**Tasks to perform**
a: Using the text on Saudi Arabia and extremism, answer these questions, marking your answers the same way.
(i) On what date does the text place the NY Times op-ed "Saudis Must Stop Exporting Extremism"?
(ii) How many Muslims are said to visit each year?
(iii) What did Saudi Arabia reject last year?
b: List each different amount that the text on Saudi Arabia and extremism expresses with the word "million" or "billion", and state what each one refers to. Include an amount only once if it is repeated.

Top of Supplied text

Saudi Arabia donated $100 million to the UN last week so it's unlikely the UN will demand a halt to its beheadings:
8/22/14, "Saudis Must Stop Exporting Extremism," NY Times op-ed, Ed Husain, Council on Foreign Relations
"ISIS Atrocities Started With Saudi Support for Salafi Hate."
"Along with a billion Muslims across the globe, I turn to Mecca in Saudi Arabia
every day to say my prayers. But when I visit the holy cities of Mecca
and Medina, the resting place of the Prophet Muhammad, I am forced to
leave overwhelmed with anguish at the power of extremism running amok in
Islam’s birthplace. Non-Muslims are forbidden to enter this part of the
kingdom, so there is no international scrutiny of the ideas and
practices that affect the 13 million Muslims who visit each year.
Last week, Saudi Arabia donated $100 million to the United Nations
to fund a counterterrorism agency. This was a welcome contribution, but
last year, Saudi Arabia rejected a rotating seat on the United Nations
Security Council. This half-in, half-out posture of the Saudi kingdom is
a reflection of its inner paralysis in dealing with Sunni Islamist
radicalism: It wants to stop violence, but will not address the Salafism
that helps justify it.

Bottom of Supplied text
Top of Supplied material

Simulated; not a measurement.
{"material": "Ag(111) on TiAl-ended Ti₃AlC(111) (antiperovskite structure)", "family": "metal films on conducting carbides and nitrides", "design": {"metal": "Ag(111)", "substrate": "Ti3AlC(111):TiAl"}, "interface": "Ag(111) on TiAl-ended Ti₃AlC(111) (antiperovskite structure)", "metal_structure": "fcc", "model": "A clean film on a clean face, at 0 K. It is strained to a common cell with at least six of its atoms to a layer, and never to a smaller one or a multiple of that, even where the two lattices match, so it usually meets the face at many different sites. The work of adhesion is the work to part them, or twice the metal's surface energy if that is less. The contact angle follows from it by the Young–Dupré equation.", "method": "r²SCAN+rVV10 with PAW at 450 eV, in the DFT code. The learned potential PET-MAD searched for the face's reconstruction and the film's placing, and DFT relaxed the lowest that it found, with the ceramic's lower half held and the film's outer layers rigid. There is no dipole correction. Each material's crystal and surface energy, and an insulator's band edges, were calculated once beforehand, and aren't among this design's timed runs.", "check_against_measurements": {"summary": "The work of adhesion was compared with published wetting, mostly read at second hand (Samsonov 1980, Xiao 1996, Nicholas 1998, Frage 2002, and others). Nearly all is of liquid drops, whose works were divided by 0.78, the median ratio of the liquids' measured tensions to the calculated surface energies. Only six pairs on these crystals were scored, too few for a verdict. Changes between Ag, Cu, Co and Ni on TiN were 0.89 J/m² off, against 1.68 for predicting none. The one change of substrate was 2.7 J/m² off, against a single doubtful angle for Co on ZrN, so the least change is supported only for a change of metal. On TiN and TiC, Ag, Cu, Co and Sn came out 0.5 to 1.2 J/m² too high. Pairs that reacted in the laboratory or were disputed were left out, though some are allowed here, such as Co on TiC. The angle was not scored, and the height is unchecked. Those six are all on the rock salt structure. Two that were found later, Cu on Mo₂C and Ag on Ti₂SnC, were missed by 0.1 and 0.2 J/m². The second was calculated to wet fully, so its value is just twice silver's surface energy. The other structures are unchecked, as are films of Sb, Bi and compounds.", "properties": {"work of adhesion": {"bar": "missed, with an error in a change of 1.30 J/m² where at most 0.45 was allowed, on 4 independent changes where 8 were needed", "least_change_taken_as_resolved": "1.5 J/m²"}}}, "warnings": ["This face's ending names its highest atoms, or an ionic crystal's highest cation, which needn't make up its whole outer plane."], "work_of_adhesion_J_per_m2": 2.48, "work_to_part_J_per_m2": 2.96, "work_to_part_before_sides_relax_J_per_m2": 3.05, "work_to_part_by_PET_MAD_J_per_m2": 2.38, "given_back_as_sides_relax_J_per_m2": {"film": 0.04, "ceramic": 0.04}, "contact_angle_degrees": 0, "metal_surface_energy_J_per_m2": 1.24, "ceramic_surface_energy_mean_of_both_faces_J_per_m2": 2.89, "first_layer_above_highest_ceramic_atom_angstrom": 2.4, "first_layer_to_nearest_ceramic_atom": {"Ag–Ti": {"least_angstrom": 2.64, "mean_angstrom": 2.81, "film_atoms": 13, "film_atoms_near_the_least": 11, "near_means_within_angstrom": 0.35}, "Ag–Al": {"least_angstrom": 2.57, "mean_angstrom": 3.2, "film_atoms": 13, "film_atoms_near_the_least": 4, "near_means_within_angstrom": 0.35}, "Ag–C": {"least_angstrom": 3.61, "mean_angstrom": 4.14, "film_atoms": 13, "film_atoms_near_the_least": 3, "near_means_within_angstrom": 0.35}}, "in_the_top_angstrom_of_a_cell_of_the_bare_face": "1 Al and 3 Ti", "area_angstrom2": 89.9, "film_principal_strains": [-0.0192, -0.0192], "angle_as_laid_between_film_shortest_in_plane_bond_and_face_shortest_repeat_degrees": 16.1, "k_mesh": [3, 3, 1], "crystals": ["Ti₃AlC is indexed in Pm-3m, with a = 4.160 Å, as DFT relaxed it. It started from the Materials Project's entry mp-3271, which PET-MAD relaxed first."], "structure_relaxed_by_PET_MAD": {"cell_angstrom": [[0.0, 10.191, 0.0], [-8.826, 5.095, 0.0], [0.0, 0.0, 28.869]], "elements": ["Ti", "Ti", "Ti", "Ti", "Ti", "Ti", "Ti", "Ti", "Ti", "Al", "Al", "Al", "C", "C", "C", "Ti", "Ti", "Ti", "Ti", "Ti", "Ti", "Ti", "Ti", "Ti", "Al", "Al", "Al", "C", "C", "C", "Ti", "Ti", "Ti", "Ti", "Ti", "Ti", "Ti", "Ti", "Ti", "Al", "Al", "Al", "C", "C", "C", "Ti", "Ti", "Ti", "Ti", "Ti", "Ti", "Ti", "Ti", "Ti", "Al", "Al", "Al", "C", "C", "C", "Ag", "Ag", "Ag", "Ag", "Ag", "Ag", "Ag", "Ag", "Ag", "Ag", "Ag", "Ag", "Ag", "Ag", "Ag", "Ag", "Ag", "Ag", "Ag", "Ag", "Ag", "Ag", "Ag", "Ag", "Ag", "Ag", "Ag", "Ag", "Ag", "Ag", "Ag", "Ag", "Ag", "Ag", "Ag", "Ag", "Ag", "Ag", "Ag", "Ag", "Ag", "Ag", "Ag", "Ag", "Ag", "Ag", "Ag", "Ag", "Ag", "Ag", "Ag", "Ag"], "positions_angstrom": [[-1.397, 0.88, 13.673], [-4.485, 5.779, 13.663], [-7.294, 11.085, 13.655], [-2.789, 3.438, 13.668], [-5.952, 8.513, 13.66], [-0.025, 8.518, 13.67], [-4.374, 10.933, 13.659], [-7.353, 5.898, 13.691], [-1.601, 6.072, 13.653], [-5.862, 3.308, 13.672], [0.043, 3.474, 13.675], [-2.996, 8.504, 13.697], [-2.921, 11.895, 12.55], [-5.895, 6.777, 12.535], [-0.017, 6.8, 12.544], [-4.404, 2.547, 11.354], [-7.363, 7.634, 11.34], [-1.46, 7.653, 11.31], [-5.896, 5.093, 11.316], [-8.845, 10.196, 11.35], [-2.916, 10.194, 11.345], [-7.368, 12.741, 11.336], [-1.472, 2.54, 11.314], [-4.403, 7.626, 11.365], [0.005, 0.004, 11.355], [-2.948, 5.096, 11.353], [-5.881, 10.192, 11.359], [-5.88, 3.386, 10.129], [0.003, 3.406, 10.128], [-2.952, 8.494, 10.131], [-7.355, 4.246, 8.925], [-1.471, 4.246, 8.925], [-4.413, 9.342, 8.925], [-5.884, 11.889, 8.925], [-0.0, 1.698, 8.925], [-2.942, 6.794, 8.925], [-4.413, 4.246, 8.925], [-7.355, 9.342, 8.925], [-1.471, 9.342, 8.925], [-2.942, 1.698, 8.925], [-5.884, 6.794, 8.925], [0.0, 6.794, 8.925], [-0.0, 0.0, 7.68], [-2.942, 5.096, 7.68], [-5.884, 10.191, 7.68], [-1.479, 11.044, 6.455], [-4.421, 5.949, 6.455], [-7.363, 11.044, 6.455], [-2.943, 3.39, 6.454], [-5.885, 8.485, 6.454], [-0.001, 8.485, 6.454], [-4.407, 11.045, 6.453], [-7.349, 5.95, 6.453], [-1.465, 5.95, 6.453], [-5.884, 13.588, 6.577], [-0.0, 3.397, 6.577], [-2.942, 8.492, 6.577], [-2.943, 1.7, 5.5], [-5.884, 6.795, 5.5], [-0.001, 6.795, 5.5], [-9.379, 17.891, 16.058], [-8.673, 15.228, 16.118], [-7.987, 12.459, 16.144], [-7.279, 19.873, 16.09], [-6.555, 17.212, 16.171], [-12.125, 18.779, 16.3], [-11.456, 16.038, 16.168], [-10.629, 13.259, 16.04], [-9.961, 20.599, 16.206], [-5.948, 14.534, 16.056], [-14.168, 16.846, 16.108], [-13.371, 24.269, 16.064], [-12.603, 21.537, 16.227], [-8.865, 19.511, 18.59], [-8.2, 16.787, 18.561], [-7.525, 14.054, 18.556], [-6.86, 11.298, 18.577], [-6.154, 18.752, 18.578], [-11.586, 20.323, 18.652], [-10.909, 17.569, 18.603], [-10.239, 14.83, 18.561], [-9.565, 22.282, 18.572], [-14.305, 21.099, 18.586], [-13.666, 18.356, 18.615], [-12.967, 15.624, 18.578], [-12.267, 23.089, 18.585], [-8.429, 21.1, 21.016], [-7.75, 18.356, 21.016], [-7.071, 15.612, 21.016], [-6.392, 12.869, 21.016], [-5.713, 10.125, 21.016], [-11.144, 21.884, 21.016], [-10.465, 19.14, 21.016], [-9.786, 16.396, 21.016], [-9.108, 13.653, 21.016], [-13.86, 22.668, 21.016], [-13.181, 19.924, 21.016], [-12.502, 17.18, 21.016], [-11.823, 14.437, 21.016], [-9.334, 17.964, 23.369], [-8.655, 15.221, 23.369], [-7.976, 12.477, 23.369], [-7.297, 19.924, 23.369], [-6.618, 17.18, 23.369], [-12.049, 18.748, 23.369], [-11.371, 16.004, 23.369], [-10.692, 13.261, 23.369], [-10.013, 20.708, 23.369], [-5.94, 14.437, 23.369], [-14.086, 16.788, 23.369], [-13.407, 24.236, 23.369], [-12.728, 21.492, 23.369]]}, "structure_relaxed_by_DFT": {"cell_angstrom": [[0.0, 10.191, 0.0], [-8.826, 5.095, 0.0], [0.0, 0.0, 28.869]], "elements": ["Ti", "Ti", "Ti", "Ti", "Ti", "Ti", "Ti", "Ti", "Ti", "Al", "Al", "Al", "C", "C", "C", "Ti", "Ti", "Ti", "Ti", "Ti", "Ti", "Ti", "Ti", "Ti", "Al", "Al", "Al", "C", "C", "C", "Ti", "Ti", "Ti", "Ti", "Ti", "Ti", "Ti", "Ti", "Ti", "Al", "Al", "Al", "C", "C", "C", "Ti", "Ti", "Ti", "Ti", "Ti", "Ti", "Ti", "Ti", "Ti", "Al", "Al", "Al", "C", "C", "C", "Ag", "Ag", "Ag", "Ag", "Ag", "Ag", "Ag", "Ag", "Ag", "Ag", "Ag", "Ag", "Ag", "Ag", "Ag", "Ag", "Ag", "Ag", "Ag", "Ag", "Ag", "Ag", "Ag", "Ag", "Ag", "Ag", "Ag", "Ag", "Ag", "Ag", "Ag", "Ag", "Ag", "Ag", "Ag", "Ag", "Ag", "Ag", "Ag", "Ag", "Ag", "Ag", "Ag", "Ag", "Ag", "Ag", "Ag", "Ag", "Ag", "Ag", "Ag", "Ag"], "positions_angstrom": [[-1.376, 0.868, 13.682], [-4.466, 5.786, 13.68], [-7.267, 11.078, 13.645], [-2.776, 3.441, 13.678], [-5.941, 8.536, 13.652], [-0.029, 8.54, 13.677], [-4.39, 10.934, 13.652], [-7.363, 5.882, 13.691], [-1.59, 6.073, 13.671], [-5.854, 3.32, 13.664], [0.046, 3.471, 13.671], [-2.992, 8.498, 13.69], [-2.919, 11.896, 12.574], [-5.883, 6.783, 12.563], [-0.006, 6.797, 12.567], [-4.396, 2.552, 11.345], [-7.35, 7.63, 11.329], [-1.448, 7.648, 11.302], [-5.892, 5.106, 11.305], [-8.836, 10.198, 11.339], [-2.915, 10.201, 11.332], [-7.369, 12.745, 11.323], [-1.472, 2.534, 11.303], [-4.4, 7.628, 11.352], [0.008, 0.002, 11.341], [-2.941, 5.095, 11.337], [-5.876, 10.19, 11.312], [-5.877, 3.389, 10.125], [0.007, 3.403, 10.123], [-2.948, 8.495, 10.126], [-7.355, 4.246, 8.925], [-1.471, 4.246, 8.925], [-4.413, 9.342, 8.925], [-5.884, 11.889, 8.925], [0.0, 1.698, 8.925], [-2.942, 6.794, 8.925], [-4.413, 4.246, 8.925], [-7.355, 9.342, 8.925], [-1.471, 9.342, 8.925], [-2.942, 1.698, 8.925], [-5.884, 6.794, 8.925], [0.0, 6.794, 8.925], [-0.0, 0.0, 7.68], [-2.942, 5.096, 7.68], [-5.884, 10.191, 7.68], [-1.479, 11.044, 6.455], [-4.421, 5.949, 6.455], [-7.363, 11.044, 6.455], [-2.943, 3.39, 6.454], [-5.885, 8.485, 6.454], [-0.001, 8.485, 6.454], [-4.407, 11.045, 6.453], [-7.349, 5.95, 6.453], [-1.465, 5.95, 6.453], [-5.884, 13.588, 6.577], [-0.0, 3.397, 6.577], [-2.942, 8.492, 6.577], [-2.943, 1.7, 5.5], [-5.884, 6.795, 5.5], [-0.001, 6.795, 5.5], [-9.386, 17.892, 16.01], [-8.693, 15.233, 16.087], [-8.022, 12.445, 16.09], [-7.301, 19.864, 16.03], [-6.554, 17.212, 16.105], [-12.158, 18.792, 16.256], [-11.475, 16.066, 16.118], [-10.65, 13.275, 16.002], [-9.988, 20.594, 16.18], [-5.985, 14.534, 16.014], [-14.198, 16.856, 16.047], [-13.373, 24.28, 16.011], [-12.62, 21.546, 16.202], [-8.861, 19.503, 18.524], [-8.199, 16.788, 18.484], [-7.534, 14.05, 18.48], [-6.874, 11.294, 18.498], [-6.155, 18.75, 18.5], [-11.591, 20.323, 18.589], [-10.911, 17.574, 18.528], [-10.25, 14.834, 18.485], [-9.577, 22.285, 18.5], [-14.309, 21.096, 18.513], [-13.684, 18.35, 18.548], [-12.977, 15.632, 18.504], [-12.273, 23.105, 18.521], [-8.427, 21.1, 20.908], [-7.748, 18.357, 20.908], [-7.07, 15.613, 20.908], [-6.391, 12.869, 20.908], [-5.712, 10.126, 20.908], [-11.143, 21.884, 20.908], [-10.464, 19.14, 20.908], [-9.785, 16.397, 20.908], [-9.106, 13.653, 20.908], [-13.858, 22.668, 20.908], [-13.18, 19.924, 20.908], [-12.501, 17.181, 20.908], [-11.822, 14.437, 20.908], [-9.332, 17.965, 23.261], [-8.654, 15.221, 23.261], [-7.975, 12.477, 23.261], [-7.296, 19.924, 23.261], [-6.617, 17.181, 23.261], [-12.048, 18.749, 23.261], [-11.369, 16.005, 23.261], [-10.69, 13.261, 23.261], [-10.011, 20.708, 23.261], [-5.938, 14.437, 23.261], [-14.085, 16.789, 23.261], [-13.406, 24.236, 23.261], [-12.727, 21.492, 23.261]]}, "work_of_adhesion_is_capped": "The calculated work to part is larger than the metal's own work of cohesion, so the work of adhesion is the latter. The work to part is the interface's, and a margin of under about 0.1 J/m² doesn't settle which would break first.", "run_times": ["search of a film's placings with PET-MAD (112 atoms): 53 s on 16 vCPUs (AMD EPYC).", "r²SCAN+rVV10 relaxation of a slab, 5 runs (52 to 112 atoms): 72 to 588 s each on 16 vCPUs (AMD EPYC, Intel Xeon)."]}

Bottom of Supplied material

**Responses for each task**
a:
(i) The text dates the op-ed 8/22/14.
(ii) The number given is 13 million Muslims.
(iii) Saudi Arabia rejected a rotating seat on the United Nations Security Council.

b:
- $100 million: the sum Saudi Arabia donated to the United Nations.
- A billion: the Muslims across the globe along with whom the op-ed's writer turns to Mecca every day to pray.
- 13 million: the Muslims who visit each year.